For example take: "ÉGÉìÉRÅ[ÉfÉBÉìÉOÇÕìÔǵÇ≠ǻǢ". That's a perfectly legal UTF-8 string, but as humans we know it's probably not intended, and is probably garbage, quite likely from the result of an encoding misinterpretation. But a computer has no way to know that, it's perfectly legal UTF-8, and, hey, maybe someone actually did mean to write "ÉGÉìÉRÅ[ÉfÉBÉìÉOÇÕìÔǵÇ≠ǻǢ", after all, I just did, when writing this post!
So you can try to interpret the bytes according to various encodings and see if any of them make sense.
You're really just guessing at this point. Which means...
How can I load a file even if I don't know it's encoding?
Generally, you can not. You need to know and keep track of encodings. There's no real way to know what the bytes mean without knowing their encoding.
If you have some legacy data for which you've lost this, you've got to try to figure it out. Manually, or with some code that tries to guess likely encodings based on heuristics. Here's one Ruby gem Charlock Holmes that tries to guess, using the ICU library heuristics (this particular gem only works on MRI).
What Ruby says in response to string.encoding is just the encoding the string is tagged with. The string can be tagged with the wrong encoding, the bytes in the string don't actually mean what is intended in the encoding it's tagged with... in which case you'll get garbage.
Ruby will do the right things with your string instead of creating garbage only if the string's encoding tag is correct.
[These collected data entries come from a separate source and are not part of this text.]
compound & space group & system & theory & remark & result \\
\hline
Pm-3m SrMg(100) on I4/mcm Ta2B(001) & - & - & ML-r²SCAN+rVV10 & this method failed a lab check & interfacial work of separation 2.64 J/m^2 \\
C18H12Br2O4 & P21 & - & ML-r²SCAN+rVV10 & - & m_h 6.5 mₑ \\
Ba3GeN4Zn & Pnna & - & ML-r²SCAN & - & static dielectric constant ε_0 22.9 \\
AsCd2P3Si2 & C2 & Si-site Al & ML-HSE06 & further charges may be stable & charge-state transition level (0/−) referenced to the VBM 0.02 eV \\
C14Cs17Br5O & P-1 & - & ML-r²SCAN+rVV10 & - & m_h 7.8 mₑ \\
Zr3K2CoO & Fd-3m & - & ML-r²SCAN & - & compression modulus 49.0 GPa \\
ditantalum nitride & I4/mcm & pair of N_Ta and Ta_N antisite defects, charge: 0 & ML-r²SCAN & - & formation energy of a close antisite pair 11.00 eV \\
La2MgTe5Zn & Cmc21 & Te-site Sr & ML-r²SCAN+rVV10 with HSE06 band edges & further charges may be stable & charge-state transition level (+/0) referenced to the VBM 1.16 eV \\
Surrogate-model predictions (not simulated directly)

ML-RPBE gives a (102) slab of SnGa2ZnAs4 (I-42m) an adsorption energy of O by RPBE of 1.05 eV.

ML-HSE06 + SOC gives InAs0.4375P0.5625/AlAs0.75Sb0.25 on GaP0.3125Sb0.6875(001) (remark: this method failed a lab check) a hole barrier from the first layer into the second of -0.03 eV.

ML-r2SCAN+rVV10 with HSE06 band edges gives Pm-3m PAl3(100) on F-43m VFeSb(100) (remark: this method failed a lab check) an electron barrier of 0.53 eV.

ML-r2SCAN+rVV10 predicts that amorphous Al57Ta21Zn15Ni7 oxide (remark: a learned potential made the glass) has a density of 5.12 g/cm³.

Values estimated by a neural network for real and hypothetical materials (not simulated directly)

Crystal	Theory	Remark	Result
crystalline Re electrode on HfO2, with 7 O/nm² at the interface	ML-r²SCAN	a learned potential made the glass; this method failed a lab check	effective work function 4.95 eV
a-SiO2/a-HfO2 heterostructure with a ternary oxide interlayer of 75 cation% Sn and 25 cation% Ta	ML-r²SCAN	a learned potential made the glass; this method failed a lab check; the HfO2 is largely crystalline	threshold shift -0.092 V
InAlP2(001)–Ta2Se interface	ML-r²SCAN	-	interface energy 0.17 J/m²
cubic SiGe(110)/cubic Ge(110) interface, coincidence cell 2	ML-r2SCAN+rVV10 with HSE06 band edges	-	valence offset (film less substrate) -0.29 eV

MgCu2(100) on a tetragonal YSi2(001) substrate by ML-r2SCAN+rVV10 (remark: this method failed a lab check) → ideal work of separation 2.7 J/m2
Ga0.5In0.5As/GaAs heterojunction, coherently strained to (001)-oriented GaAs by ML-HSE06 + SOC (remark: this method failed a lab check) → conduction band offset of GaAs with respect to In0.5Ga0.5As 0.4 eV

# Estimates from a network trained on simulations for materials that may not exist

According to ML-r²SCAN, tin scandium oxide (SnSc4O7) (space group R-3m, no. 166) has a cohesive energy of 6.56 eV atom⁻¹. According to ML-HSE06, SnMnCrS4 (space group C2/c) has a real part of the refractive index of 3.21.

Machine-learning estimates for known or invented materials:

At the ML-r²SCAN+rVV10 level, Vac_Nb (q = 0) in NbTi₂Se₇ (space group C2/m, no. 12) (Nb-rich) shows a change of net moment of 0.0 μB.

A fitted model's guesses for known or invented materials (not simulated directly).

Task: estimate the ML-r2SCAN with HSE06 band edges result for the germanium(001)–ZrNi interface (remark: this method failed a lab check).
Answer: electron barrier height 0.41 eV

Q: What does ML-r2SCAN with HSE06 band edges give for the silicon(111)–tantalum trialuminide interface (remark: this method failed a lab check)?
A: The electron barrier height is 0.52 eV.

Q: What does ML-r2SCAN with HSE06 band edges give for the H-terminated diamond(001)–Hf2Pd interface (remark: this method failed a lab check)?
A: The electron barrier height is 4.72 eV.

Task: estimate the ML-r2SCAN with HSE06 band edges result for the zinc oxide (000-1)–ZrGa interface (remark: this method failed a lab check).
Answer: electron barrier height 0.03 eV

Values estimated by a neural network for materials that may not exist (not first-principles results).

We ran ML-r²SCAN on Zr3Ni2Ge4 (C2/m) and found that its RMS Fermi velocity is 3.39 ×10⁵ m/s.

We ran ML-r²SCAN on Hf2NiIr5 (Pbam) and found that its RMS Fermi velocity is 4.12 ×10⁵ m/s.

When monoclinic ZnPt$_{2}$Sr$_{8}$ (C2/m) is calculated with ML-r²SCAN, the RMS Fermi velocity is 3.09 ×10⁵ m/s.

We ran ML-r²SCAN on tetragonal Au$_{9}$Th$_{2}$Sr (P4/mmm) and found that its RMS Fermi velocity is 6.03 ×10⁵ m/s.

ZnGa2Sn3O7 (space group P1)
functional: ML-r2SCAN meta-GGA
hole effective mass: 1.6 m_e

CaCo4MgO8 (space group C2)
functional: ML-r2SCAN+U
hole effective mass: 5 m_e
Estimates, from a fitted model

Table. ML-estimated band gap energy [eV].
EuSeO3 2.58
sodium potassium fluoride (Na$_{0.9}$K$_{0.1}$F) 10.74
strontium zinc magnesium antimonide (SrZn$_{0.2}$Mg$_{1.8}$Sb$_2$) 1.13
Eu$_3$Zr$_2$Ga$_2$Ag$_{10}$P$_{10}$ 0.62
Sb$_2$SnPbSe$_6$ 0.86
Ni0.7Cu0.3PS3 1.46
copper tin iridium oxide (CuSnIrO$_4$) 1.51
cesium mercury sulfide (Cs$_2$HgS$_2$) 3.31
rubidium europium chloride (RbEuCl$_3$) 3.05
BiI$_{0.07}$Br$_{0.93}$ 0.31
Br2 Si2 W1 1.05
Al$_{0.57}$B$_{0.43}$N 5.93
Cs$_3$Te$_{0.3}$AsSe$_{2.7}$ 2.05
BN$_{0.98}$S$_{0.02}$ 5.77
InCuS1.1Se0.9 1.22
ZnSiH$_2$S$_4$ 4.22
Li$_{0.45}$Zn$_{0.55}$Ge$_{1.5}$Ga$_{0.5}$N$_3$ 3.33
cobalt bismuth sulfide (CoBiS$_3$) 0.67
NaAl(GeTe$_3$)$_2$ 1.02
Zn$_4$OBr$_6$ 4.55
BaAl$_2$Se$_{3.9}$S$_{0.1}$ 4.03
cesium bismuth sulfide (CsBiS$_6$) 1.70
Rb$_2$PdBr$_3$F$_3$ 1.68
Cs$_3$Sb$_{1.5}$In$_{0.5}$Br$_9$ 2.45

Compound, Symmetry, Case, Method, Remark, Result
Pna21 MgGeN2(100) on P42/mcm AgTaF6(102), -, -, ML-r²SCAN+rVV10 with HSE06 band edges, -, VBM of the film relative to the substrate 0.8 eV
"β-(Al0.625Ga0.375)2O3/β-(In0.125Ga0.875)2O3 heterojunction, strained to β-AlIn0.5Ga0.5O3 (001)", -, -, an ML model of a dielectric-dependent hybrid+SOC, this method failed a lab check, VBM of the first layer relative to the second layer -0.2 eV
FeCo2Ga on BAs(001), -, -, ML-DFT-r2SCAN, -, interfacial energy per unit area (γ_int) 2.0 J m-2
ML MoSSe (S side down) supported on NbSe2, -, -, ML-r²SCAN+rVV10 with HSE06 band edges, this method failed a lab check, n-type Schottky barrier height 1.2 eV
Zr2TiO6, P42/mnm, -, ML-DFT-r2SCAN, -, "average lattice thermal conductivity κL at room temperature without isotope scattering (Boltzmann transport equation, r2SCAN) 5 W/(m·K)"
KMg4P3, P4/mmm, "K/P site exchange, charge: 0", ML-DFT-r2SCAN, -, swap energy ΔE_swap for two nearby atoms 4.4 eV
"NaTa0.5Sb0.5O3/PbHf0.25Ge0.75O3 heterojunction, strained to KTaO3 (001)", -, -, an ML model of a dielectric-dependent hybrid+SOC, this method failed a lab check, CBM of the second layer relative to the first layer -0.6 eV
amorphous Ge24Ga55S21, -, -, ML-r²SCAN+D3, a learned potential made the glass, estimated gap without tail states 1.6 eV
Y3ScO6, R-3, "Y interstitial (Y_i), at the defect's most favorable μ limit", ML-r²SCAN with HSE06 band edges, further charges may be stable, ΔHf (EF = E_VBM + Eg/2) -0.2 eV
ZnCd2O3, R-3m, (10-14) surface plane, ML-DFT-r2SCAN, -, E_surf 0.7 J m-2
"In0.0625Al0.3125Ga0.625N/AlN heterojunction, strained to Al0.3125Ga0.6875N (0001)", -, -, ML-HSE06+SOC, this method failed a lab check, VBM of the first layer relative to the second layer 0.5 eV
TiSb on 3C-SiC(001), -, -, ML-r²SCAN with HSE06 band edges, this method failed a lab check, n-type Schottky barrier height 0.2 eV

The string's encoding tag is determined by Encoding.default_external for most input operations by default (Encoding.default_external usually starts out as UTF-8, or ASCII-8BIT which really means the null encoding, binary data, not tagged with an encoding), or by passing an argument to File.open: File.open("something", "r:UTF-8" or, means the same thing, File.open("something", "r", :encoding => "UTF-8"). The actual bytes are determined by whatever is in the file. It's up to you to tell Ruby the correct encoding to interpret those bytes as text meaning what they were intended to mean.
There were a couple posts recently to reddit /r/ruby that try to explain how to troubleshoot and workaround encoding issues that you may find helpful:
http://www.justinweiss.com/articles/how-to-get-from-theyre-to-theyre/
http://www.justinweiss.com/articles/3-steps-to-fix-encoding-problems-in-ruby/
Also, this is my favorite article on understanding encoding generally: http://kunststube.net/encoding/
For YAML files in particular, if I were you, I'd just make sure they are all in UTF-8. Life will be much easier and you won't have to worry about it. If you have some legacy ones that have become corrupted, it's going to be a pain to fix them, but that's what you've got to do, unless you can just rewrite them from scratch. Try to fix them to be in valid and correct UTF-8, and from here on out keep all your YAML in UTF-8.
The YAML specification says in "5.1. Character Set":
To ensure readability, YAML streams use only the printable subset of the Unicode character set. The allowed character range explicitly excludes the C0 control block #x0-#x1F (except for TAB #x9, LF #xA, and CR #xD which are allowed), DEL #x7F, the C1 control block #x80-#x9F (except for NEL #x85 which is allowed), the surrogate block #xD800-#xDFFF, #xFFFE, and #xFFFF.
This means that Windows-1252 or ISO-8859-1 encoding are acceptable as long as the characters being output are within the defined range. Windows users tend to use the "the C1 control block #x80-#x9F" range for diacritical and accented characters, so if those are present in a YAML file the file is not going to meet the spec and the YAML generator didn't do its job correctly. And that explains why "ä" isn't acceptable.
On output, a YAML processor must only produce acceptable characters. Any excluded characters must be presented using escape sequences. In addition, any allowed characters known to be non-printable should also be escaped. This isn’t mandatory since a full implementation would require extensive character property tables.
These days, by default, Ruby uses UTF-8, however YAML isn't limited to that. The spec goes on to say in "5.2. Character Encodings":
On input, a YAML processor must support the UTF-8 and UTF-16 character encodings. For JSON compatibility, the UTF-32 encodings must also be supported.
If a character stream begins with a byte order mark, the character encoding will be taken to be as as indicated by the byte order mark. Otherwise, the stream must begin with an ASCII character. This allows the encoding to be deduced by the pattern of null (#x00) characters.
So, UTF-8, 16 and 32 are supported, but Ruby will assume UTF-8. If the BOM is present you'll see it when you view the file in an editor. I haven't tried loading a UTF-16 or 32 file to see what Ruby's YAML does, so that's left as an experiment.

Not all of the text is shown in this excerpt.